-- TASK --
Show only those lines of the entries where the string "moments" is found.

-- THE DATA --
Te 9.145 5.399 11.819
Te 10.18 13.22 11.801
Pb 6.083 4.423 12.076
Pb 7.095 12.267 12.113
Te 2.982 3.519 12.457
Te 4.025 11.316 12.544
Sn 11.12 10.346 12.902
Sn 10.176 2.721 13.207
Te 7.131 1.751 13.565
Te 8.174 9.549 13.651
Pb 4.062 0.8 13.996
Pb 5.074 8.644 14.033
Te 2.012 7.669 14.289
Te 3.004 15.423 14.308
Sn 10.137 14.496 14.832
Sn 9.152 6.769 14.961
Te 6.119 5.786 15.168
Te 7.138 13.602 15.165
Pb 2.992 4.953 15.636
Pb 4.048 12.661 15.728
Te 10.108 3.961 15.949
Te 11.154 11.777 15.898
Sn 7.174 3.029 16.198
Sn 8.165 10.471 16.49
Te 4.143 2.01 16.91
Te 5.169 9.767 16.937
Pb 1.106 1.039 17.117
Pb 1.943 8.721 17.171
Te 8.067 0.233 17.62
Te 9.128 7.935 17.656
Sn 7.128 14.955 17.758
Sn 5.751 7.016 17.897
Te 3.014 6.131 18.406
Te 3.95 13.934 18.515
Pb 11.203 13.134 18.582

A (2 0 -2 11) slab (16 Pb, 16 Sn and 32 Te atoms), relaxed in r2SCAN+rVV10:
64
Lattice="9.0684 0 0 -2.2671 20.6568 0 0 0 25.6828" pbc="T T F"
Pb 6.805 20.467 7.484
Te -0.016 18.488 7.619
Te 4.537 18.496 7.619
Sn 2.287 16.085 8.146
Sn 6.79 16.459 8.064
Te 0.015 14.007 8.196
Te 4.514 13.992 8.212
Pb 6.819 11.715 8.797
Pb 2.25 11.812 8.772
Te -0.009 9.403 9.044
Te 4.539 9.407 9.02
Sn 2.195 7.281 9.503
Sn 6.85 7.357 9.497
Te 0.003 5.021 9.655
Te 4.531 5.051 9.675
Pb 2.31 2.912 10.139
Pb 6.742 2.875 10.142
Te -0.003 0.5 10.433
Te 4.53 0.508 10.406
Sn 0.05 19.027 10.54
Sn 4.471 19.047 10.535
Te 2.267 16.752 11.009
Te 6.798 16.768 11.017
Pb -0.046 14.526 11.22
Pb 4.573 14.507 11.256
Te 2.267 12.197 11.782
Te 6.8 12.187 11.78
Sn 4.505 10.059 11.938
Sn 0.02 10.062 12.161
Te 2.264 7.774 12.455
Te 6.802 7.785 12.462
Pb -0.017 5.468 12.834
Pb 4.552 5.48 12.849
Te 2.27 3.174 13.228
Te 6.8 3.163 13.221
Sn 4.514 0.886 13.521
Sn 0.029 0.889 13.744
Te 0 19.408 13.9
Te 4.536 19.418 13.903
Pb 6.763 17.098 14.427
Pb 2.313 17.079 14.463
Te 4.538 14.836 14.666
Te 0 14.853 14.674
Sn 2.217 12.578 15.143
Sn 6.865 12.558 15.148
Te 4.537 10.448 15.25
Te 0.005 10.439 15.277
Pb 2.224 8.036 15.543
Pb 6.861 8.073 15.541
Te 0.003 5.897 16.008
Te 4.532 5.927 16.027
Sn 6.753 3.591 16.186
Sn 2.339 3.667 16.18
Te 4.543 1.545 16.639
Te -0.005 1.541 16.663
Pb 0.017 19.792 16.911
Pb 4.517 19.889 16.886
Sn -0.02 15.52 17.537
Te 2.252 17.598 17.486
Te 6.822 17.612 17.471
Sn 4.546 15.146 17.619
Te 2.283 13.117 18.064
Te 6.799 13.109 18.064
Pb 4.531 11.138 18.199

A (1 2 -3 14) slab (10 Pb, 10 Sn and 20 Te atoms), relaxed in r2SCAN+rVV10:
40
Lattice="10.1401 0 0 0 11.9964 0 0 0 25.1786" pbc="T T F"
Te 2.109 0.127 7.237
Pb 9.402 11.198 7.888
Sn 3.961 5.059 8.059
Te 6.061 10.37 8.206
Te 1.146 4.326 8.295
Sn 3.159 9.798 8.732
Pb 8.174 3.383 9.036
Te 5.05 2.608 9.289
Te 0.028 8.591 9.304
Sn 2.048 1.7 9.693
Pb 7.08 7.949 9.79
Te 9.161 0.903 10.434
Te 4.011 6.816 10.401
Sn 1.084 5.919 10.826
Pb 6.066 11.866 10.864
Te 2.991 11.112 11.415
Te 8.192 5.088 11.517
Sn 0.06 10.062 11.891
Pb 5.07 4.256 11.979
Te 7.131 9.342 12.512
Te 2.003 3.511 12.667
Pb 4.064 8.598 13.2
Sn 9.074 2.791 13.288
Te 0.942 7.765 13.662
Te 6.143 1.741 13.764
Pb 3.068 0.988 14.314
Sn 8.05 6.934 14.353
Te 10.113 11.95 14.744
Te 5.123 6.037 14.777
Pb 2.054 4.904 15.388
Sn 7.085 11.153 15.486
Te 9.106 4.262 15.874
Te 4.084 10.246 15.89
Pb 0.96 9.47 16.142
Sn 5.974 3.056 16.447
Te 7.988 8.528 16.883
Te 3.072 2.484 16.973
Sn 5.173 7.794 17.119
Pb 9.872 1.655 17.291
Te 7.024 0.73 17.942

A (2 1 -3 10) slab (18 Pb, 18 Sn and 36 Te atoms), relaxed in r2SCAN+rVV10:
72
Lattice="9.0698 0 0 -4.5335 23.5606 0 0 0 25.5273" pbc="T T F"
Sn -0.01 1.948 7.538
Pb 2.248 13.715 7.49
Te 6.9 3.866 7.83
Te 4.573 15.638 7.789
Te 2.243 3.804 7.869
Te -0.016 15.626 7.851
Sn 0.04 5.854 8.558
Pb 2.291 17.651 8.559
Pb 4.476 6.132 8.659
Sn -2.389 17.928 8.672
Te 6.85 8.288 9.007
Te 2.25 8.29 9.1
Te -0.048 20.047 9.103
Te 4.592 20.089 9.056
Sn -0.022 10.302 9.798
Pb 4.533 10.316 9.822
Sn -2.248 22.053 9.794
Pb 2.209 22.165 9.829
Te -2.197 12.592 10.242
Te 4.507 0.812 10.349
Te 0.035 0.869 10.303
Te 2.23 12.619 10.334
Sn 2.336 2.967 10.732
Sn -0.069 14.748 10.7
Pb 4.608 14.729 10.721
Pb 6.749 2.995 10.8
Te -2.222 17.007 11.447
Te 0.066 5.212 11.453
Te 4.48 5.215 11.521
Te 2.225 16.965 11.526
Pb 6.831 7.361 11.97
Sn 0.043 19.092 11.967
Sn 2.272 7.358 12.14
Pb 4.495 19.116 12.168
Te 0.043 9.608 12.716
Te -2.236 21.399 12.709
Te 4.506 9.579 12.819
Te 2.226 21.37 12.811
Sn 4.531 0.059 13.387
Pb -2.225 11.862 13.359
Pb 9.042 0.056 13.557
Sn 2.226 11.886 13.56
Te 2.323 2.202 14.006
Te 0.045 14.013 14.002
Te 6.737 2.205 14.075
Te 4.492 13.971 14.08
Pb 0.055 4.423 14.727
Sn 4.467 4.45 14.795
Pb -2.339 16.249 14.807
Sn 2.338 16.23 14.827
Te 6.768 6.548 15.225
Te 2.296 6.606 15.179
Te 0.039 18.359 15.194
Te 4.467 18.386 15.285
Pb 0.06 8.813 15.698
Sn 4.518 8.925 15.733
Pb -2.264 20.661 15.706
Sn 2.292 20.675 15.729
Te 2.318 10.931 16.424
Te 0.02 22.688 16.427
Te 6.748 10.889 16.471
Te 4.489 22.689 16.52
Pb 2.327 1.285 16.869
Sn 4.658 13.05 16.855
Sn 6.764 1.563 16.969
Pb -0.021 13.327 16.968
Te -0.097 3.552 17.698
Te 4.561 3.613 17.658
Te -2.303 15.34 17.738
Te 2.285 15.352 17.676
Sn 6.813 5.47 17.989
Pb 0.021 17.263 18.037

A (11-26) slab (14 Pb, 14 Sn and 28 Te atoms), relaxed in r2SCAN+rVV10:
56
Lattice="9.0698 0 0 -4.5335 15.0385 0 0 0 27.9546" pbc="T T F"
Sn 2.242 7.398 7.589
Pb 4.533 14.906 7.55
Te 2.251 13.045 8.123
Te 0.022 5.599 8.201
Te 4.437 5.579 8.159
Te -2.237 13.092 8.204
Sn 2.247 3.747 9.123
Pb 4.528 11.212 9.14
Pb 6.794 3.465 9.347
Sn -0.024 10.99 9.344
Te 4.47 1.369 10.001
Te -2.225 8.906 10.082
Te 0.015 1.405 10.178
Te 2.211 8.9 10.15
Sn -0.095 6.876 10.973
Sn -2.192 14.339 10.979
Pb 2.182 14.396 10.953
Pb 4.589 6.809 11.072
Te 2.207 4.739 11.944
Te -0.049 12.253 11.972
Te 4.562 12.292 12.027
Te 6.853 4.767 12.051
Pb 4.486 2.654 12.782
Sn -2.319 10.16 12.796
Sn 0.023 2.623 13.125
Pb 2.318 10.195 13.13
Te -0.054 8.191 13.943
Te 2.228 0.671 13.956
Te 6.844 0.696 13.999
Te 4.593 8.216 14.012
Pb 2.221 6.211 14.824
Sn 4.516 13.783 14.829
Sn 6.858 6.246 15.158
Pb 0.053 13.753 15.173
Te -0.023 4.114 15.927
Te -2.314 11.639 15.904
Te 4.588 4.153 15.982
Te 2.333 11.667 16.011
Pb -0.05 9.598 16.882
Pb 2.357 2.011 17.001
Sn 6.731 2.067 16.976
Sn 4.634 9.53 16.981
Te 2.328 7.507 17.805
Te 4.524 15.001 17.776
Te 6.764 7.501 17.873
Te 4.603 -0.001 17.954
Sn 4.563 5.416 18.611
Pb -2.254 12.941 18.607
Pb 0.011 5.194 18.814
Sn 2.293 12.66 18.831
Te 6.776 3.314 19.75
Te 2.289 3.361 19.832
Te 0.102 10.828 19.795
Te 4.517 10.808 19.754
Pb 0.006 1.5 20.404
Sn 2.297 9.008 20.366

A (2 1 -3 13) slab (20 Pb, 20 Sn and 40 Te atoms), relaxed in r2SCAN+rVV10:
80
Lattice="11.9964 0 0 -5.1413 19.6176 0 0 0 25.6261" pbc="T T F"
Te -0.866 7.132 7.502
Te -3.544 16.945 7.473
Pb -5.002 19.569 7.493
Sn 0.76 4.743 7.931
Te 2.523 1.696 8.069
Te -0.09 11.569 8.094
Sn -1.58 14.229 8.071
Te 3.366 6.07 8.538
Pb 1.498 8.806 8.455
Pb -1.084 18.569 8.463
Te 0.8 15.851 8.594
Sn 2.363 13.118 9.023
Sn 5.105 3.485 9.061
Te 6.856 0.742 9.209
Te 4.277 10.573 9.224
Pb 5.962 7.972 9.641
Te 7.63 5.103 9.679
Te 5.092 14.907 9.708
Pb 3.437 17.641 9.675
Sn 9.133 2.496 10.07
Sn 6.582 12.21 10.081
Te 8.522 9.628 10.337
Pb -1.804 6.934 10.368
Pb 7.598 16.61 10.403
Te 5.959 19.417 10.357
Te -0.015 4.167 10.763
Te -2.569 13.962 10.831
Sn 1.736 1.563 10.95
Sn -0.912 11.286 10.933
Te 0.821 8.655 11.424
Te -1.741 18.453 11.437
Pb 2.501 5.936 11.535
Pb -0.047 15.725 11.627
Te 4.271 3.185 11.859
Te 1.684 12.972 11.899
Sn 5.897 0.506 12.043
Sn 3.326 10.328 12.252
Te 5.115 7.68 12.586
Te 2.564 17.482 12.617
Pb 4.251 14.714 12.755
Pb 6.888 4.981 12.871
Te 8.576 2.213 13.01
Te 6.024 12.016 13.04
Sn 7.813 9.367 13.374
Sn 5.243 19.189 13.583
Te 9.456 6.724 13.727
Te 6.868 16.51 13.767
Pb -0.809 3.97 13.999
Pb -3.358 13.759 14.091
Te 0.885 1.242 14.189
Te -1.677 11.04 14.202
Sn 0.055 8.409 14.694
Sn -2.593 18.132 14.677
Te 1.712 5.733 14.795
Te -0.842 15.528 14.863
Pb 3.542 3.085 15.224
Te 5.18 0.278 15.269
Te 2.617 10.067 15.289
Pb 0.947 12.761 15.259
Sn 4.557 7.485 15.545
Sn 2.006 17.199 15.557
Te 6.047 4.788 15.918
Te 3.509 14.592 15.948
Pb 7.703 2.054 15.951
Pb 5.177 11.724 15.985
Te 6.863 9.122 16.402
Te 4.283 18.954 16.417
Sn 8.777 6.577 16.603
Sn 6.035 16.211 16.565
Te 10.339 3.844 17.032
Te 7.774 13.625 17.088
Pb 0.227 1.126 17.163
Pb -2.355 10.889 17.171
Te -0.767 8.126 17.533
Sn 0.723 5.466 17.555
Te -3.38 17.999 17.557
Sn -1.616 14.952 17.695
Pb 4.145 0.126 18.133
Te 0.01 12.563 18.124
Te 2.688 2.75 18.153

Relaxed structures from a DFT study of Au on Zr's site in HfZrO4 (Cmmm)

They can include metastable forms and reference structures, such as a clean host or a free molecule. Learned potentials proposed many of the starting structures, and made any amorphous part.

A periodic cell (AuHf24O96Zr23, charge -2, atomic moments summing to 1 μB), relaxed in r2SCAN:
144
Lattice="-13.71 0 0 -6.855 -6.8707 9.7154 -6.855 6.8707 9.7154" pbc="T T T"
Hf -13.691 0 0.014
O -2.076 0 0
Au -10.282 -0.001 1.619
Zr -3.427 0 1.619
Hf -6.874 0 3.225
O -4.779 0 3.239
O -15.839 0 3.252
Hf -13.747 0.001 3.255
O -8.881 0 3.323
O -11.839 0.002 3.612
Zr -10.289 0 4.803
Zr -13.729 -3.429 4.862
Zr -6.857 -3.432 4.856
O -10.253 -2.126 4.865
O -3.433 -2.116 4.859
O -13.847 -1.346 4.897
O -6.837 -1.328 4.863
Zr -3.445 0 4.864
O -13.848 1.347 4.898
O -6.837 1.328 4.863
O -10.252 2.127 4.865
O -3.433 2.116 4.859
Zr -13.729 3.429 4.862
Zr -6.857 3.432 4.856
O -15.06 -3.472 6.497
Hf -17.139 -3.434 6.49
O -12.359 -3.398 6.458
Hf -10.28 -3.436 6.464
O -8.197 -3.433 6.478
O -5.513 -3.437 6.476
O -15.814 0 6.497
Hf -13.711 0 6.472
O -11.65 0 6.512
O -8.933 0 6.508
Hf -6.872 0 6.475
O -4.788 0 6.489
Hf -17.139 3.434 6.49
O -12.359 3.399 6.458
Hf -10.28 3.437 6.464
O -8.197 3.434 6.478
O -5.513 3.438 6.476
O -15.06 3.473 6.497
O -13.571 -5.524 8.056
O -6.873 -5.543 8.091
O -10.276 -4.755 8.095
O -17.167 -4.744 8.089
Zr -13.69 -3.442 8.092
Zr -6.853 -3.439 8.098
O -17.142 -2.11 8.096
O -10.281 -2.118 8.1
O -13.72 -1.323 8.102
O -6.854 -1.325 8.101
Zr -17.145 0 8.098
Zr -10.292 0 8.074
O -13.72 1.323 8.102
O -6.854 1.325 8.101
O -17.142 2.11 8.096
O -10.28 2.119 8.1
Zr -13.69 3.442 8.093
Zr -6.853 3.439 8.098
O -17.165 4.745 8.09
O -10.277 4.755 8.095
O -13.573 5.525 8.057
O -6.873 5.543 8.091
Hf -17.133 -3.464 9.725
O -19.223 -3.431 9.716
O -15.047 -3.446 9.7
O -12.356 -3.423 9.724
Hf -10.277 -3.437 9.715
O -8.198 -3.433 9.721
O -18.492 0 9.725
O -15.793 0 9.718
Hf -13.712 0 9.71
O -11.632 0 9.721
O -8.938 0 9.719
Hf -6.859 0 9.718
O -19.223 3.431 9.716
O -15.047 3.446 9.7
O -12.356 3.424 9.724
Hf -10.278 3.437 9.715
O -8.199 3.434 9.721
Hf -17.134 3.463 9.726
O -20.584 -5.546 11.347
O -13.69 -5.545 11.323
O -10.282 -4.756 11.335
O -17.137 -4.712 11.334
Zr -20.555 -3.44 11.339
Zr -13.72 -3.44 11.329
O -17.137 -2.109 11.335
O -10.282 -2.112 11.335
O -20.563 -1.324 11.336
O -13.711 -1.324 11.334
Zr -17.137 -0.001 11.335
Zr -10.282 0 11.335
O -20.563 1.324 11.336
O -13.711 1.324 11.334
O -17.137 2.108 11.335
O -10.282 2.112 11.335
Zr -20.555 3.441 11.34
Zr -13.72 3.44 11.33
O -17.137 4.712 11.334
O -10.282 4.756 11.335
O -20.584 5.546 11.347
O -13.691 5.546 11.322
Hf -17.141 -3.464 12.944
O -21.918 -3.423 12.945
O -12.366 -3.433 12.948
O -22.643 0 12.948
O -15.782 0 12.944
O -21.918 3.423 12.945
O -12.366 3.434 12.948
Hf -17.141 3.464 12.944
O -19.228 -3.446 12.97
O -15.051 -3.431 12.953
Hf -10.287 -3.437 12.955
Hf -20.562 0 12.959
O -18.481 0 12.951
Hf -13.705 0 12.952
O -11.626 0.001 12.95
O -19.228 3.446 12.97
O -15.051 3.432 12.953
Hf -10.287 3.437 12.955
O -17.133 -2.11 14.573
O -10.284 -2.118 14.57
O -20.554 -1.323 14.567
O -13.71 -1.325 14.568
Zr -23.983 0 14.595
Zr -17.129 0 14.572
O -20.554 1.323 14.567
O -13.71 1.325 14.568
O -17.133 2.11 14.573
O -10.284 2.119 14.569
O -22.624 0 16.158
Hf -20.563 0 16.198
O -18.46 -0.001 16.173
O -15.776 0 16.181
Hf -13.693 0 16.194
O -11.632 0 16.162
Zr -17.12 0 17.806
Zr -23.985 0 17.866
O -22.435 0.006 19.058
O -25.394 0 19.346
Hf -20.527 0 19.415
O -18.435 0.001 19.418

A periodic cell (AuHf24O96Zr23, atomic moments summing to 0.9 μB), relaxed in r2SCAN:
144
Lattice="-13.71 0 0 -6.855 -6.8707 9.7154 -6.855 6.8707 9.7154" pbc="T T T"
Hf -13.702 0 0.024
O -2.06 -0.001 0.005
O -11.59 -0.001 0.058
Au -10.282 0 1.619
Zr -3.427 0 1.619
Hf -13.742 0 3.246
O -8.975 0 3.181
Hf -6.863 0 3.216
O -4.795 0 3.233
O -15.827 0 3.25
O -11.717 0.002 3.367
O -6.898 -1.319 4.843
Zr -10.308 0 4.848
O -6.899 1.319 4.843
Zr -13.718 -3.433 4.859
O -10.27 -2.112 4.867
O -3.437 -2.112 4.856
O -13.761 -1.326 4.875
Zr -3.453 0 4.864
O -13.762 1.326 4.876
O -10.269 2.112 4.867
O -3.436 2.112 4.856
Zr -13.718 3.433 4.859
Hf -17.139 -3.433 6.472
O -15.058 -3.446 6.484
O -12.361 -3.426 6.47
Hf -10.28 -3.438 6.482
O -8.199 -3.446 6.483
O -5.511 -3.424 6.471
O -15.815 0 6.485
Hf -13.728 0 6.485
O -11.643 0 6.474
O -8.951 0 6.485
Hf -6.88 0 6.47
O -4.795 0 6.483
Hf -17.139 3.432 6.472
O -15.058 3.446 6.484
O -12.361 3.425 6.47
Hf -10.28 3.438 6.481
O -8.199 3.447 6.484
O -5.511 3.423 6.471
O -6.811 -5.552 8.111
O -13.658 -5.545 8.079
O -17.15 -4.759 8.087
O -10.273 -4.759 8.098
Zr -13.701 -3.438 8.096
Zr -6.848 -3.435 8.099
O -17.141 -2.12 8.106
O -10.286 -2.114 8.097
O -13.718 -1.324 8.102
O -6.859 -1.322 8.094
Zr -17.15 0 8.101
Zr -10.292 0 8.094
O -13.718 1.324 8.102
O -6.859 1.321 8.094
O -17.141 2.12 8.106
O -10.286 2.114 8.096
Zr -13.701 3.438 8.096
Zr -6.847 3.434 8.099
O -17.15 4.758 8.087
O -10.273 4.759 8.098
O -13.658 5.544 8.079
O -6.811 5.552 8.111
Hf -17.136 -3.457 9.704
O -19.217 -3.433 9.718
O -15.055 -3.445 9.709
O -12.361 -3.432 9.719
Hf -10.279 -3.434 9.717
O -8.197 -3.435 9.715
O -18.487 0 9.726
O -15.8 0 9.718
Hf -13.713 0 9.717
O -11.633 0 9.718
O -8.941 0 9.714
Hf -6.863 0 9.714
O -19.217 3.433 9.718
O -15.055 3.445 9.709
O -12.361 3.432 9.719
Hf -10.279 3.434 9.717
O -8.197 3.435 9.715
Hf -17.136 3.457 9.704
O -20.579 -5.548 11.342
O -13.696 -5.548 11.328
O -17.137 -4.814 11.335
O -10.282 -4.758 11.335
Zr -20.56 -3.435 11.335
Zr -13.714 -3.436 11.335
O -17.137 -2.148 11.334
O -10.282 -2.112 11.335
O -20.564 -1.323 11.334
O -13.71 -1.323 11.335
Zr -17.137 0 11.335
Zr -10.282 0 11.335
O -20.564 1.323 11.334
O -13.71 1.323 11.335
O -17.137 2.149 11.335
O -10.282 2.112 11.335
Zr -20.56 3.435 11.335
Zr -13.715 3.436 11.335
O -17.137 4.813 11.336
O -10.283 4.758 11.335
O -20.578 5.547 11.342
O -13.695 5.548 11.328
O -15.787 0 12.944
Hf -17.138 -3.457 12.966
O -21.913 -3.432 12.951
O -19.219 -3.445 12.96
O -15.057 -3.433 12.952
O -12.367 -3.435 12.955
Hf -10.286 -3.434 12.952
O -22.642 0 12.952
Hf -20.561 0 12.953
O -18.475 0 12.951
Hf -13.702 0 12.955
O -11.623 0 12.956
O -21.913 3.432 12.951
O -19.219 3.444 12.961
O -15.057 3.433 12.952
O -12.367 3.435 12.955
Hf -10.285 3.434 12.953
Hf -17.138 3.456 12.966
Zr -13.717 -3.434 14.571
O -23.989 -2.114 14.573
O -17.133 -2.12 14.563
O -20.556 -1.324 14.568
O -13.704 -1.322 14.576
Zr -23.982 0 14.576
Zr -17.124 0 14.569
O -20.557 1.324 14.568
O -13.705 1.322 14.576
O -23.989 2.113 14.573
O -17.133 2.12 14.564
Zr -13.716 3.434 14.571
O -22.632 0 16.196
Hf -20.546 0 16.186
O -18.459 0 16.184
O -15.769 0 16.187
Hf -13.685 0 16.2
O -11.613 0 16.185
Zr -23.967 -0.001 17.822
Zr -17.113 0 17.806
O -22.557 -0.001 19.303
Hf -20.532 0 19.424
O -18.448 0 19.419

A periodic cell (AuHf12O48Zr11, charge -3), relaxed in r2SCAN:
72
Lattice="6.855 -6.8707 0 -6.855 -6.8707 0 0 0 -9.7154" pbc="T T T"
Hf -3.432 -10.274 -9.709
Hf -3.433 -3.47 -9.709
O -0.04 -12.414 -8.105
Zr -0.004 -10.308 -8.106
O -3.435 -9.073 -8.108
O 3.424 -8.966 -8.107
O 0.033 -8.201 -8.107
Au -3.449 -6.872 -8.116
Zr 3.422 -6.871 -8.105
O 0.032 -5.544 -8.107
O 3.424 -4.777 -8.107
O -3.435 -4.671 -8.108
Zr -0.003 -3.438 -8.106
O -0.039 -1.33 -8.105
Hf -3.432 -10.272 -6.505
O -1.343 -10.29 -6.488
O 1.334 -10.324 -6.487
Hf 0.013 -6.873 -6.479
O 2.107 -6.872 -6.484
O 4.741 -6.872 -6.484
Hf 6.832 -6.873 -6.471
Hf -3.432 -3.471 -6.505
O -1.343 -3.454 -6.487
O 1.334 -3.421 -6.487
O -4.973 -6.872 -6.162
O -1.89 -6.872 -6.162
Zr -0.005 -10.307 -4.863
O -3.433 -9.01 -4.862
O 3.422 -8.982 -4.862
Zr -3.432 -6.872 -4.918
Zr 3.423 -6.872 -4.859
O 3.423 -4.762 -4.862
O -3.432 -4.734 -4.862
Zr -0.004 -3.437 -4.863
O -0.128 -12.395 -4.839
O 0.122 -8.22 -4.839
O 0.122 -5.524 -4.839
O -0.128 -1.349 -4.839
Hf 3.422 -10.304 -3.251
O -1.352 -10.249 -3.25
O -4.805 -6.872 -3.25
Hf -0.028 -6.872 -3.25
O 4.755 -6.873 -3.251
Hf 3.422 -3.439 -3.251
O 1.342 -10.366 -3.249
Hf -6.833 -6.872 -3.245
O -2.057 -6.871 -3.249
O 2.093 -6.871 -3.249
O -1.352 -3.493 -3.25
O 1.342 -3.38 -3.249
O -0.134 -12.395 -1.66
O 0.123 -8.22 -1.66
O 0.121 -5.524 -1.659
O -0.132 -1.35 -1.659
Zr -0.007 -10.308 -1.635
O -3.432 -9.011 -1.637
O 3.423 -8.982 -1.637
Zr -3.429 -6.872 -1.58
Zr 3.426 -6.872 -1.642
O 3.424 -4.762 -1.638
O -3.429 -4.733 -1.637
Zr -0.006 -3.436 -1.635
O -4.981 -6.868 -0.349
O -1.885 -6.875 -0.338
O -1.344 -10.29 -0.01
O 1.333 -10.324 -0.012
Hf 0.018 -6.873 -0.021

-- SOLVED EXERCISE --
A periodic cell (AuHf24O96Zr23, charge -2, atomic moments summing to 1 μB), relaxed in r2SCAN:
A periodic cell (AuHf24O96Zr23, atomic moments summing to 0.9 μB), relaxed in r2SCAN:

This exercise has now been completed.